Description
Issue with current documentation:
Please forgive this as-yet-unformed question - but I am struggling with the documentation for quantile
. The documentation has this:
"""
Given a vector V of length n, the q-th quantile of V is the value q of the way from the minimum to the maximum in a sorted copy of V.
"""
However - it's not clear to me what this means.
Assume in what follows that V is sorted.
First "minimum" and "maximum" would normally refer to min(V)
and max(V)
but I'm sure we actually mean the minimum and maximum index - so 0 and n - 1
in Python terms. So I think this is referring to the distance along the line starting at 0 and ending at n-1, and therefore the "quantile positions" (I made up this term) corresponding to each value in V are:
qps = np.arange(n) / (n - 1)
Is that correct?
Is it correct to use the term "plotting positions" for my "quantile positions" qps
?
Next we have this:
"""
The values and distances of the two nearest neighbors as well as the method parameter will determine the quantile if the normalized ranking does not match the location of q exactly.
"""
I was interested in the cases where the normalized ranking does match the location of q exactly - where I'm assuming the "location of q" means my qps
above.
So I'm taking q for each element V[i]
to be qps[i]
- is that right? Therefore q = np.quantile(V, qps[i], method=m) == V[i]

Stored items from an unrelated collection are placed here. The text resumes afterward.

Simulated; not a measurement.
{"formula": "YCuIn2", "space_group": "I4/mmm", "property": "relaxed structure and formation energy", "method": {"name": "r²SCAN", "program": "dft", "known_error": "On alloys and other crystals with few anions or none in our tests, it missed measured formation enthalpies by 0.05 eV per atom and volumes by 1.5% on average. Its competing phases and elements may have used any of our builds. Put on one zero, their energies agreed within 0.13 meV per atom in nine of ten, but about one magnetic run in fifty ended in another state."}, "notes": ["A learned potential took the relaxation's first steps, and DFT finished it. No distortion of lower symmetry was looked for, except any that an order of spins or orbitals brings, so the crystal may be unstable against one.", "The hull is built from a list of measured and predicted phases of these elements, in the same method. Most of those were relaxed by a learned potential and then loosely by DFT, which in a few left the potential's cell as it was.", "In our tests the cohesive energies of 22 transition metals missed by 0.4 eV per atom on average, and a compound carries its elements' errors in proportion.", "The states at the Fermi level are averaged over about 0.1 eV.", "A label such as In1 counts that element's sites, in the structure's order.", "The formation energy is relative to hcp Y (ferromagnetic in r²SCAN, unlike the real metal; the moments lower that metal by about 40 meV per Y atom), fcc Cu and tetragonal In.", "Our list of phases has no other structure of this formula, so none was compared."], "values": {"formation_energy_eV_per_atom": -0.447, "energy_above_hull_meV_per_atom": 20, "cohesive_energy_eV_per_atom": 3.65, "band_gap_eV": 0.0, "states_at_fermi_level_per_eV_per_atom": 0.28, "unenhanced_sommerfeld_coefficient_mJ_per_K2_per_mol_of_atoms": 0.65, "density_g_per_cm3": 7.42, "volume_Å3_per_atom": 21.37, "magnetic_order": "none", "dimensions_of_bonding": 3, "is_polar": false, "nearest_neighbours_Å": {"Cu–In": 2.76, "Y–Cu": 2.93, "Y–In": 3.2}, "neighbours": {"Y": "4 Cu at 2.93 Å and 9 In (4 at 3.20, 4 at 3.26 and 1 at 3.36 Å)", "Cu": "4 In at 2.76 Å, 4 Y at 2.93 Å and 4 Cu at 3.25 Å", "In1": "4 Y at 3.20 Å and 8 In (4 at 3.25 and 4 at 3.40 Å) [cuboctahedron]", "In2": "4 Cu at 2.76 Å, 5 Y (4 at 3.26 and 1 at 3.36 Å) and 4 In at 3.40 Å"}, "lowest_mixture_of_other_formulas": [{"formula": "YIn3", "space_group": "Pm-3m", "share_of_atoms": 0.375, "formation_energy_eV_per_atom": -0.528, "structure_is_from": "the Materials Project"}, {"formula": "YCu4In", "space_group": "F-43m", "share_of_atoms": 0.375, "formation_energy_eV_per_atom": -0.304, "structure_is_from": "the Materials Project"}, {"formula": "Y3In5", "space_group": "Pnma", "share_of_atoms": 0.25, "formation_energy_eV_per_atom": -0.621, "structure_is_from": "the Materials Project"}], "energy_above_that_mixture_meV_per_atom": 20}, "structure": {"cell": {"a": 4.591, "c": 16.215}, "sites": [["Y", "4e", 0, 0, 0.1376], ["Cu", "4d", 0, 0.5, 0.25], ["In", "4c", 0, 0.5, 0], ["In", "4e", 0, 0, 0.3449]], "relaxed_in": "r²SCAN", "before_relaxation": {"source": "a calculated one from the Alexandria database", "space_group": "I4/mmm", "cell": {"a": 4.627, "c": 16.368}, "sites": [["Y", "4e", 0, 0, 0.1375], ["Cu", "4d", 0, 0.5, 0.25], ["In", "4c", 0, 0.5, 0], ["In", "4e", 0, 0, 0.3458]]}}, "notes_on_the_results": {"notes": ["The relaxed crystal is itself among the listed phases, one from Alexandria.", "No lower state came from starting with parallel spins.", "Its electrons could fill whole bands, but these overlap the next by at least 1.21 eV."]}, "run_times": {"relaxation_and_ground_state": ["The learned potential PET-MAD, first guess at the structure, which DFT may not use (8 atoms): 15 s on 4 vCPUs (Intel Xeon).", "r²SCAN single point, 5 runs (8 atoms): from 7 s (243 k-points, light settings) to 11 s (512 k-points) on 4 vCPUs (AMD EPYC), summing to 47 s.", "r²SCAN relaxation (8 atoms, 243 k-points, 5 steps): 16 s on 4 vCPUs (AMD EPYC).", "r²SCAN relaxation (8 atoms, 512 k-points, 4 steps): 9 s on 16 vCPUs (AMD EPYC).", "r²SCAN single point with band energies (8 atoms, 243 k-points, bands at 128 k-points): 22 s on 4 vCPUs (AMD EPYC).", "Together these used 9.1 vCPU-minutes."]}}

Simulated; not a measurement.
{"formula": "Ca3N2", "space_group": "R-3c", "property": "point defect", "of": {"defect": "interstitial Li"}, "method": {"name": "r²SCAN supercell at one k-point, searched from several starting structures in PBEsol, corrected for its size, and set against HSE06's band edges", "program": "VASP 6.6.1, with our DFT code for the band edges and the permittivity, and pydefect 0.10.1 for the correction"}, "notes": ["Charges from +1 to −1 were calculated, in a supercell of 60 atoms whose images lie 10.9 Å apart. There, at one mean-value k-point, away from Γ, VASP relaxed six defect structures with PBEsol, and then, with r²SCAN, the best at each charge that the defect held. A relaxation stops, often at its first step in the second functional, once it is predicted to gain under 4 meV more in the first or 8 meV in the second, and that gain is counted. One that runs out of steps may have up to 50 meV left. The size correction (after Kumagai and Oba) uses a static permittivity of 13 to 20 by axis.", "Only its likeliest places were calculated, so a lower one may have been missed. Only the nearest neighbours are listed, so longer bonds may be left out.", "The remaining notes are on the crystal's structure and ground state.", "A real form can lie above another if it is made at high pressure or temperature. DFT can also misrank two forms, as r²SCAN puts rutile above anatase, and hcp Co above bcc.", "The gap in r²SCAN is typically 20 to 30% too narrow, by our tests."], "caution": "The crystal's structure or ground state is in some doubt; see the notes after the results.", "structure": {"cell": {"a": 6.162, "c": 16.507}, "sites": [["Ca", "18e", 0.2991, 0, 0.25], ["N", "12c", 0, 0, 0.1461]], "relaxed_in": "r²SCAN", "starting_structure": "a calculated one from the Materials Project"}, "values": {"host_band_gap_eV": 1.72, "stable_charges": [1, 0], "transition_levels": [{"charges": "+1/0", "above_valence_band_eV": 1.7, "below_conduction_band_eV": 0.02, "kind": "shallow donor"}], "formation_energy_with_fermi_level_at_valence_band_top_eV": {"+1": -0.16, "0": 1.53}, "formation_energy_with_fermi_level_in_mid_gap_eV": 0.69, "growth_for_these_energies": {"favours_the_defect": "most", "chemical_potentials_from_elements_at_0_K_eV": {"Li": -0.34}, "in_equilibrium_with": ["solid Ca₂N from the Materials Project", "solid LiCaN from the Materials Project"]}}, "ground_state": {"method": "r²SCAN", "program": "our DFT code", "energy_above_hull_meV_per_atom": 17, "magnetic_order": "none"}, "notes_on_the_results": {"notes": ["Aligned by the mean electrostatic potential, HSE06's valence-band top lies 0.50 eV below r²SCAN's, and its conduction-band bottom 0.01 eV above r²SCAN's, whose gap is 1.21 eV with the supercell's settings. Unless it is said below, a deep level stays put while those edges move, so its depth changes by that edge's shift.", "The level (+1/0) is shallow: no deeper state of its electron was found by a search that began in PBEsol, and a hydrogen-like model with a calculated band mass of 0.3 free-electron masses binds it by roughly 0.018 eV.", "At a charge of +1, it has 2 N at 2.03 Å.", "From its element at 0 K, whatever else that would form, it costs 0.34 eV less.", "N₂ is taken as no richer than at 1000 K and 1 bar, and all else is at 0 K. With the Fermi level less than 0.16 eV above the valence-band top its energy is below zero, so it would form until it had pushed the Fermi level back.", "The remaining notes are on the crystal's structure and ground state.", "The crystal lies 17 meV per atom above another structure of this formula, one from the Materials Project in space group Ia-3."], "on_the_method": {"known_error": "This sort of defect wasn't checked systematically, but donors' levels deeper than 0.1 eV were 0.4 eV from measured ones on average, and anion vacancies' 0.6 eV; formation energies were 0.5 eV off for Schottky and Frenkel pairs, nearly all in halides, and a like calculation of neutral oxygen vacancies was 0.8 eV off."}}, "run_times": {"this_property": ["Our DFT code, r²SCAN single point (10 atoms, 4×4×4 k-mesh): 5 s on 4 vCPUs (Intel Xeon 6975P-C).", "Our DFT code, HSE06 single point with band energies (10 atoms, 108 k-points, bands at 1 k-point): 48 s on 16 vCPUs (Intel Xeon).", "Our DFT code, r²SCAN single point with band energies (10 atoms, 100 k-points, bands at 4 k-points): 6 s on 4 vCPUs (Intel Xeon).", "Our DFT code, r²SCAN DFPT Γ-point phonons, permittivity and Born charges with their ground state (10 atoms, 5×5×5 k-mesh, further k-points of its own for the field's response): 27 s on 16 vCPUs (AMD EPYC).", "pydefect, finite-size charge corrections, 6 runs: 2 to 4 s each on 4 vCPUs (Intel Xeon), summing to 18 s.", "Its runs, timed or not, include those on the perfect crystal, and any on an element, but not those behind its hull of competing phases."]}}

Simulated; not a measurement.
{"formula": "ScPtSb", "space_group": "F-43m", "property": "point defect", "of": {"defect": "Sc vacancy"}, "method": {"name": "r²SCAN supercell at one k-point, searched from several starting structures in PBEsol, corrected for its size, and set against HSE06's band edges", "program": "VASP 6.6.1, with our DFT code for the band edges and the permittivity, and pydefect 0.10.1 for the correction", "known_error": "This sort of defect wasn't checked systematically, but donors' levels deeper than 0.1 eV were 0.4 eV from measured ones on average, and anion vacancies' 0.6 eV; formation energies were 0.5 eV off for Schottky and Frenkel pairs, nearly all in halides, and a like calculation of neutral oxygen vacancies was 0.8 eV off."}, "notes": ["The remaining notes are on the crystal's structure and ground state.", "With spin–orbit coupling a gap in r²SCAN is usually too narrow, so it needn't be nearer the real one than the gap without."], "caution": "Some of these results are doubtful; see the notes after them.", "values": {"host_band_gap_eV": 0.94, "stable_charges": [-1, -3], "further_charges_may_be_stable": true, "transition_levels": [{"charges": "-1/-3", "above_valence_band_eV": null, "below_conduction_band_eV": null}], "formation_energy_with_fermi_level_at_valence_band_top_eV": {"-1": null, "-2": 1.57, "-3": 1.63}, "formation_energy_with_fermi_level_in_mid_gap_eV": 0.22, "growth_for_these_energies": {"favours_the_defect": "most", "chemical_potentials_from_elements_at_0_K_eV": {"Sc": -2.85}, "in_equilibrium_with": ["solid PtSb₂ from the Materials Project", "solid ScPt₃ from the Materials Project"]}, "opposite_growth": {"chemical_potentials_from_elements_at_0_K_eV": {"Sc": -0.96}, "in_equilibrium_with": ["solid ScSb from the Materials Project", "solid ScPt from OQMD"], "adds_to_formation_energy_eV": 1.89}}, "structure": {"cell": {"a": 6.352}, "sites": [["Sc", "4a", 0, 0, 0], ["Pt", "4c", 0.25, 0.25, 0.25], ["Sb", "4b", 0.5, 0.5, 0.5]], "relaxed_in": "r²SCAN", "starting_structure": "a calculated one from the Materials Project"}, "ground_state": {"method": "r²SCAN", "program": "our DFT code", "energy_above_hull_meV_per_atom": 0, "magnetic_order": "none"}, "notes_on_the_results": {"notes": ["Charges from +3 to −3 were calculated, in a supercell of 48 atoms whose images lie 11.0 Å apart. There, at one mean-value k-point, away from Γ, VASP relaxed 17 defect structures with PBEsol, and then, with r²SCAN, the best at each charge that the defect held. A relaxation stops, often at its first step in the second functional, once it is predicted to gain under 4 meV more in the first or 8 meV in the second, and that gain is counted. One that runs out of steps may have up to 50 meV left. The size correction (after Kumagai and Oba) uses a static permittivity of 18.7.", "Aligned by the mean electrostatic potential, HSE06's valence-band top lies 0.06 eV below r²SCAN's, and its conduction-band bottom 0.12 eV above r²SCAN's, whose gap is 0.76 eV with the supercell's settings. These values leave out spin–orbit coupling, which narrows the ground state's gap by 0.16 eV. Unless it is said below, a deep level stays put while those edges move, so its depth changes by that edge's shift.", "The level (−1/−3) isn't given: a further hole may well be held like the one before it, but this method can't show how deeply. It isn't known whether the defect can turn positive.", "At a charge of −2, with one unpaired electron, its 4 nearest Pt (at first 2.75 Å away) move about 0.1 Å outwards, and its 6 nearest Sb (at first 3.18 Å away) move about 0.1 Å inwards. At a charge of −3, its 4 nearest Pt (at first 2.75 Å away) move about 0.15 Å outwards, and its 6 nearest Sb (at first 3.18 Å away) move about 0.1 Å inwards.", "These further numbers aren't settled. By r²SCAN's own states, at +3, +2, +1, 0, −1, −2 and −3, (0/−1) lies 0.23 eV inside the valence band, and (−1/−2) lies 0.05 eV inside the valence band. A carrier in a wide orbital is counted from its band edge there, and moves with it from r²SCAN to HSE06. The energy of so spread a hole depends on the cell. At its one k-point, the perfect crystal's highest filled level lies 0.48 eV below the valence-band top.", "Whether a charge more positive than −1 is stable isn't known, since that turns on an energy that this method can't give.", "These numbers aren't settled, and are only for information. With the Fermi level at the valence-band top, the formation energy came out at 3.91 eV at a charge of +3, 2.95 eV at +2, 2.21 eV at +1, 1.46 eV or less at 0 and 1.48 eV or less at −1. A bound isn't a run's energy, but that of the next charge with a weakly bound carrier added.", "With the Fermi level less than 0.40 eV below the conduction-band bottom its energy is below zero, so it would form until it had pushed the Fermi level back.", "The remaining notes are on the crystal's structure and ground state.", "Without spin–orbit coupling, a narrow gap in r²SCAN of a compound of Sb, Te, Hg or Tl can be too wide as well as too narrow."]}, "run_times": {"this_property": ["Our DFT code, r²SCAN single point (3 atoms, 5×5×5 k-mesh): 4 s on 4 vCPUs (Intel Xeon).", "Our DFT code, HSE06 single point (3 atoms, 6×6×6 k-mesh): 6 s on 16 vCPUs (AMD EPYC).", "Our DFT code, r²SCAN single point with band energies (3 atoms, 7×7×7 k-mesh, bands at 4 k-points): 6 s on 4 vCPUs (AMD EPYC).", "Our DFT code, r²SCAN DFPT Γ-point phonons, permittivity and Born charges with their ground state (3 atoms, 7×7×7 k-mesh, further k-points of its own for the field's response): 21 s on 4 vCPUs (Intel Xeon).", "pydefect, finite-size charge corrections, 20 runs: 1 to 2 s each on 4 vCPUs (AMD EPYC), summing to 30 s.", "Its runs, timed or not, include those on the perfect crystal, and any on an element, but not those behind its hull of competing phases."]}}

for all valid values of m?
If so, it's easy to show that, for many of the methods, that isn't the case.
Just as an example:
n = 4
V = np.arange(n) # The values.
qps = np.arange(n) / (n - 1) # Quantile positions
# linear is the default
assert np.allclose( # Passes
np.quantile(V, qps, method='linear'), V)
assert np.allclose(. # Fails
np.quantile(V, qps, method='closest_observation'), V)
Have I interpreted these correctly? If so, or even if not, maybe the docstring needs a rewrite?
Idea or request for content:
No response